In presenting this as who Boba always was—even when, as we see in flashback, he is stripped of his iconic armor after his sarlacc escape, dragged along as a debased victim of Jawa scavengers and then as a prisoner of nomadic Tuskens—The Book of Boba Fett doesn’t allow the viewer to question our preconceptions of Mandalorians, or of our titular hero. If Boba was always the stoic, honorable and enduring warrior he is now, there’s little room to play with our expectations in the manner that The Clone Wars did with Mandalorian society, or The Mandalorian did in its first season. Of course Boba would prove himself to his Tusken captors through honor and strength, defending a youngling that kept him in chains by using those chains to fight a multi-armed creature stalking Tatooine’s dunes. Of course Boba would preach respect and honor to Jabba’s former vassals, even as he merrily and brutally blasts and wrist-rockets his way past anyone who would oppose his new rule. Is this not the Boba Fett we always wanted? Is it not the same Boba we got in his Mandalorian return?

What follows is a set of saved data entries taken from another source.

Task: estimate the ML-r2SCAN meta-GGA result for HfMnSi [Pnma].
Answer: shear modulus G 105 GPa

ML-r²SCAN predicts that TbUNb2Cu2Sb2 (Fm-3m) has an electronic density of states at the Fermi level N(E_F) of 0.454 per eV per atom.

ML-r²SCAN gives VZr (#123) an energetic preference for ferromagnetism over the lowest-lying alternative ordering of -160 meV per magnetic atom.

ML-r²SCAN gives La4VCr3Pt4Au2 (P4mm) a transverse elastic wave velocity v_t of 1.79 km s⁻¹.

ML-r2SCAN+rVV10 gives BiGaO₃ (#148) an electron effective mass along c of 1.39 m_e.

ML-r²SCAN predicts that Na2ZnGeS4 (Pc) has a constant-volume specific heat (Cv, 298 K) of 0.581 kJ/(kg K).

ML-r²SCAN predicts that Bi₃Ga₂TlO₉ (#63) has a longitudinal speed of sound of 4.40 km s⁻¹.

ML-r²SCAN predicts that LaPdCu (#194) has a dielectric loss factor ε″ at 633 nm wavelength of 14.1.

ML-r²SCAN predicts that Mo₅C₃ (#140) has a reflectivity (650 nm) of 61.2 %.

Estimates, from a fitted model

# ML-estimated band gap [eV]; ML-estimated bulk modulus [GPa]; ML-estimated total thermal conductivity [W m⁻¹ K⁻¹]; ML-estimated volume per atom [Å³]; ML-estimated formation energy [eV/at.]
MgZn2Sb2 = 0.30 48.4 2.04 24.0 -0.27
Zn0.93Hg0.07Te = 1.88 49.0 3.65 28.4 -0.56
Zn(SbSe2)2 = 1.13 28.0 0.85 26.4 -0.40
PZn2BiO6 = 3.31 87 1.67 12.43 -2.0
K3Al3Si7S20 = 3.96 24.9 1.35 23.4 -1.1
PrHoSe3 (Cmcm) = 1.59 68 1.20 26.0 -2.1
Ba2MgAs2 = 1.18 37.1 1.05 31.7 -1.2
CaNiGe0.3Si1.7O6 = 4.76 128 3.52 10.95 -2.8
CsLiAs2O6 = 5.02 32.9 1.75 15.98 -1.8
YVS2O8 = 2.78 51 2.49 12.51 -2.3
Ba2As0.41N0.59Br = 1.40 32.3 0.93 33.1 -1.6
In0.84Cu1.16Se2.1 = 1.00 55 3.12 23.8 -0.48
SrScTlS3 (Cmcm) = 2.07 49.8 1.11 24.0 -1.8
In0.53Ga0.37Al0.097B0.003As = 0.93 67 4.62 25.2 -0.35
SbTeCl = 1.37 26.3 1.17 30.3 -0.45
Ga0.65Y0.35As = 0.84 68 3.03 22.7 -0.76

Formula  Space group  Case  Theory  Remark  Result
V2C on CdS(0001)  -  -  ML-r²SCAN with HSE06 band edges  this method failed a lab check  n-type Schottky barrier height -0.19 eV
BaCa6O(AsO4)4  R-3m  -  ML-DFT-r2SCAN  -  effective mass of electrons 0.51 m0
Ge2HfAs3  C2/m  Se on As's site  ML-r²SCAN+rVV10 with HSE06 band edges  further charges may be stable  (+1/0) level relative to the valence band maximum 0.72 eV
BaSi on 3C-SiC(110)  -  -  ML-r²SCAN with HSE06 band edges  this method failed a lab check  n-type Schottky barrier height 0.53 eV
Ca2 O6 Sc1 V1  P2₁/c  -  ML-DFT-r2SCAN  without LO-TO splitting  top zone-centre optical mode 791 cm^-1
In2 S4 Te1  P4₂/mcm  substitutional nitrogen on the sulfur site (NS)  ML-r²SCAN with HSE06 band edges  further charges may be stable  (+1/0) level relative to the valence band maximum 0.40 eV
amorphous Ge45Sb6Se33Te16  -  -  ML-r²SCAN+rVV10  a learned potential made the glass  formation energy per atom (E_form) -0.05 eV per atom
amorphous In70Ga19Ni11 oxide  -  -  ML-r²SCAN+rVV10  a learned potential made the glass  E-modulus 109 GPa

ML estimates (not simulated directly):

C18H26N4O10S2 in P-1 | ML-r2SCAN+rVV10 shifted to the HSE06 gap | optical birefringence (λ → ∞): 0.33
CaTi2O10As2 in No. 43 | ML-r2SCAN shifted to the HSE06 gap | optical birefringence (λ → ∞): 0.127
ordered Mg0.5Zn0.5CN2 in No. 122 | ML-r2SCAN shifted to the HSE06 gap | optical birefringence (λ → ∞): 0.44
TlK2SbCl6 in No. 146 | ML-r2SCAN shifted to the HSE06 gap + SOC | optical birefringence (λ → ∞): 0.0196
potassium manganese yttrium sulfide (KMnYS3) in No. 63 | ML-r2SCAN shifted to the HSE06 gap | optical birefringence (λ → ∞): 0.163
Sb14H15O22Te4Sc3 in No. 2 | ML-r2SCAN+rVV10 shifted to the HSE06 gap | optical birefringence (λ → ∞): 0.153
ordered Sr0.5Ca0.5WO4 in No. 119 | ML-r2SCAN shifted to the HSE06 gap | optical birefringence (λ → ∞): 0.094
C4H21AsO6 in P21/m | ML-r2SCAN+rVV10 shifted to the HSE06 gap | optical birefringence (λ → ∞): 0.0187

Neural-network predictions for known or invented materials (not simulated directly).

## 4H-SiC(000-1) covered by AuPb2
ML-r2SCAN with HSE06 band edges results
remark: this method failed a lab check
electron barrier: 1.55 eV

## InCu3O3F3 (R3, rhombohedral)
ML-DFT (r2SCAN) results
remark: without LO-TO splitting
top optical phonon: 643 cm-1

## ordered PaSb1.2P1.8 (P63, hexagonal)
ML-r2SCAN+rVV10 results
bulk modulus: 85 GPa

## Ge50Si11Se39 glass (at.%)
ML-r2SCAN+D3 results
remark: a learned potential made the glass
predicted gap without tail states: 1.35 eV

According to ML-DFT (r2SCAN), melt-quenched amorphous Ge$_{25}$Sb$_{16}$Te$_{13}$Se$_{46}$ (at.%) (remark: a learned potential made the glass) has a static dielectric constant ε$_0$ of 19.3.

Estimates from a network trained on simulations for known or invented materials (not first-principles results):

When beryllium scandium selenide (BeSc₂Se₄) [Fd3̄m] is calculated with ML-r²SCAN, the high-frequency dielectric constant is 7.90.
When NaHoP₂O₇ [P2₁/c] is calculated with ML-PBEsol+U, the high-frequency dielectric constant is 2.63.
When YZrNO₆ [Pna2₁] is calculated with ML-HSE, the high-frequency dielectric constant is 3.62.
We ran ML-HSE on nickel indium oxide (Ni₁₁In₁₄O₃₂) [C2] and found that its high-frequency dielectric constant is 4.31.
When strontium aluminum titanium sulfide (Sr₂AlTiS₅) [Cmc2₁] is calculated with ML-r2SCAN and r2SCAN+rVV10, the high-frequency dielectric constant is 5.48.
We ran ML-HSE on zinc iron tin fluoride (ZnFeSnF₆) [C2] and found that its high-frequency dielectric constant is 2.65.
When lanthanum oxyfluoride (LaOF) [P4/nmm] is calculated with ML-r²SCAN, the high-frequency dielectric constant is 3.42.
We ran ML-r²SCAN on nickel platinum oxide (NiPt₃O₆) [Pbam] and found that its high-frequency dielectric constant is 11.5.
When Sr₆Nb₂Co₂GeO₁₆ [Aea2] is calculated with ML-HSE06, on the structure from r2SCAN+U, the ε_∞ (HSE06) is 4.54.
When NaReSiO6 [R-3] is calculated with ML-r²SCAN, the high-frequency dielectric constant is 3.62.
We ran ML-r2SCAN and HSE06 on Sr₂LaMoO₅N [Cmc2₁] and found that its high-frequency dielectric constant is 3.57.
When zinc beryllium selenide (ZnBe₄Se₅) [P1] is calculated with ML-HSE, the high-frequency dielectric constant is 5.68.
We ran ML-r²SCAN on Na2BaH4 [I4/mmm] and found that its high-frequency dielectric constant is 3.19.
We ran ML-r²SCAN on SrFeSbO₅ [C2/c] and found that its electronic dielectric permittivity ε_el (r2SCAN meta-GGA) is 4.01.
When calcium scandium rhodium oxide (CaSc₂RhO₆) [P2₁/c] is calculated with ML-PBEsol+U, the high-frequency dielectric constant is 7.78.
We ran ML-r²SCAN on C32H24N2O2 [Pmmn] and found that its electronic dielectric permittivity ε_el (r2SCAN meta-GGA) is 3.44.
{"formula": "interface of MgSSe (56.25% Se) with AlGaAs (56.25% Al), (001) orientation, at the in-plane lattice constant of GaAs", "xc": "ML-HSE06 with spin–orbit coupling", "remark": "this method failed a lab check", "valence band offset (MgS0.4375Se0.5625 relative to Al0.5625Ga0.4375As) [eV]": -1.83}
ML-r²SCAN gives monoclinic AgNb₈PtZr (No. 12) a shear modulus of 56 GPa.
ML-GGA-PBEsol gives triclinic Ga₂₁Ge₆Mg₅Na₆ (No. 2) a shear modulus of 24.3 GPa.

bilayer TaPtTe5
functional: ML-r²SCAN+rVV10
remark: this method failed a lab check
work of separation: 0.35 J/m²

bilayer PbSn₂Te₄
functional: ML-r²SCAN+rVV10
remark: this method failed a lab check
work of separation: 0.35 J/m²

bilayer ThSe2I2
functional: ML-r²SCAN+rVV10
remark: this method failed a lab check
work of separation: 0.21 J/m²

bilayer CrGeTe₃
functional: ML-r²SCAN+rVV10
remark: this method failed a lab check
work of separation: 0.29 J/m²

bilayer NbCoTe4
functional: ML-r²SCAN+rVV10
remark: this method failed a lab check
work of separation: 0.36 J/m²

bilayer SnSe
functional: ML-r²SCAN+rVV10
remark: this method failed a lab check
work of separation: 0.49 J/m²

bilayer ScAsS₄
functional: ML-r²SCAN+rVV10
remark: this method failed a lab check
work of separation: 0.24 J/m²

bilayer RuPtO₄
functional: ML-r²SCAN+rVV10
remark: this method failed a lab check
work of separation: 0.47 J/m²

bilayer Sn₂AgSe₄
functional: ML-r²SCAN+rVV10
remark: this method failed a lab check
work of separation: 0.36 J/m²

bilayer ZnGaSe₃
functional: ML-r²SCAN+rVV10
remark: this method failed a lab check
work of separation: 0.29 J/m²

bilayer NbNi₂Te₃
functional: ML-r²SCAN+rVV10
remark: this method failed a lab check
work of separation: 0.36 J/m²

bilayer PtC₄N₂H₈O₄
functional: ML-r²SCAN+rVV10
remark: this method failed a lab check
work of separation: 0.40 J/m²

bilayer TaTe₂
functional: ML-r²SCAN+rVV10
remark: this method failed a lab check
work of separation: 0.41 J/m²

bilayer Nb₂AgS₄
functional: ML-r²SCAN+rVV10
remark: this method failed a lab check
work of separation: 0.41 J/m²

bilayer HfNbS₄
functional: ML-r²SCAN+rVV10
remark: this method failed a lab check
work of separation: 0.33 J/m²

bilayer PtZnTeO6
functional: ML-r²SCAN+rVV10
remark: this method failed a lab check
work of separation: 0.47 J/m²

bilayer YPS4
functional: ML-r²SCAN+rVV10
remark: this method failed a lab check
work of separation: 0.22 J/m²

bilayer Tl₂Te₅
functional: ML-r²SCAN+rVV10
remark: this method failed a lab check
work of separation: 0.37 J/m²

bilayer Y₃Se₄
functional: ML-r²SCAN+rVV10
remark: this method failed a lab check
work of separation: 0.29 J/m²

bilayer PSO₄(OH)
functional: ML-r²SCAN+rVV10
remark: this method failed a lab check
work of separation: 0.24 J/m²

bilayer Bi₂TeS₂
functional: ML-r²SCAN+rVV10
remark: this method failed a lab check
work of separation: 0.28 J/m²

bilayer ZrNI
functional: ML-r²SCAN+rVV10
remark: this method failed a lab check
work of separation: 0.26 J/m²

bilayer GeSe₂
functional: ML-r²SCAN+rVV10
remark: this method failed a lab check
work of separation: 0.26 J/m²

bilayer AlSnSe
functional: ML-r²SCAN+rVV10
remark: this method failed a lab check
work of separation: 0.26 J/m²

bilayer Zr₂PTe₂
functional: ML-r²SCAN+rVV10
remark: this method failed a lab check
work of separation: 0.36 J/m²

bilayer La₂TeBr₂
functional: ML-r²SCAN+rVV10
remark: this method failed a lab check
work of separation: 0.21 J/m²

bilayer ZrTe₂
functional: ML-r²SCAN+rVV10
remark: this method failed a lab check
work of separation: 0.32 J/m²

bilayer NbRuTe₄
functional: ML-r²SCAN+rVV10
remark: this method failed a lab check
work of separation: 0.37 J/m²

bilayer PtI₂
functional: ML-r²SCAN+rVV10
remark: this method failed a lab check
work of separation: 0.31 J/m²

bilayer NaRe2O4F7
functional: ML-r²SCAN+rVV10
remark: this method failed a lab check
work of separation: 0.29 J/m²

bilayer YS₃
functional: ML-r²SCAN+rVV10
remark: this method failed a lab check
work of separation: 0.33 J/m²

bilayer PbI₄O₁₂
functional: ML-r²SCAN+rVV10
remark: this method failed a lab check
work of separation: 0.69 J/m²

{"formula": "orthorhombic Fe4Si3", "sg": "#63", "xc": "ML-DFT-r2SCAN", "estimated band gap [eV]": 0.00}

The point defect O$_{\mathrm{Mg}}$ in Mg2 Nb2 O7 (space group P2$_1$/c) (under the most favorable growth conditions for the defect) was studied in ML-r2SCAN with HSE06 band edges (remark: further charges may be stable), where its formation energy with Fermi level in mid gap equals 3.1 eV.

That is not to say there aren’t hints of something more here, even as “Stranger in a Strange Land” chooses to play it safe. There is the question of just how Boba and Fennec will choose to navigate the politics of Tatooine’s (not-so-under) criminal underworld. There’s already friction in the form of uneasy new allies like Jennifer Beals’ Garsa Fwip, and new foes like the assassins sent to remove Boba from his throne. There is also, just as there was in “The Tragedy,” more allusions to the idea that Boba has yet to grapple with the trauma of how he lost his father, as Bacta-pod-induced flashbacks haunt him with images (ripped directly from Attack of the Clones) of the moment he discovered Jango’s end.
If The Book of Boba Fett intends to chase down these threads, even as it re-assures us that its titular hero is who we always wanted him to be, it could add some intriguing texture to the man behind one of Star Wars’ most iconic masks. For now, though, it is simply content to be as direct: It knows who Boba Fett is. For now, and for many, that will be enough.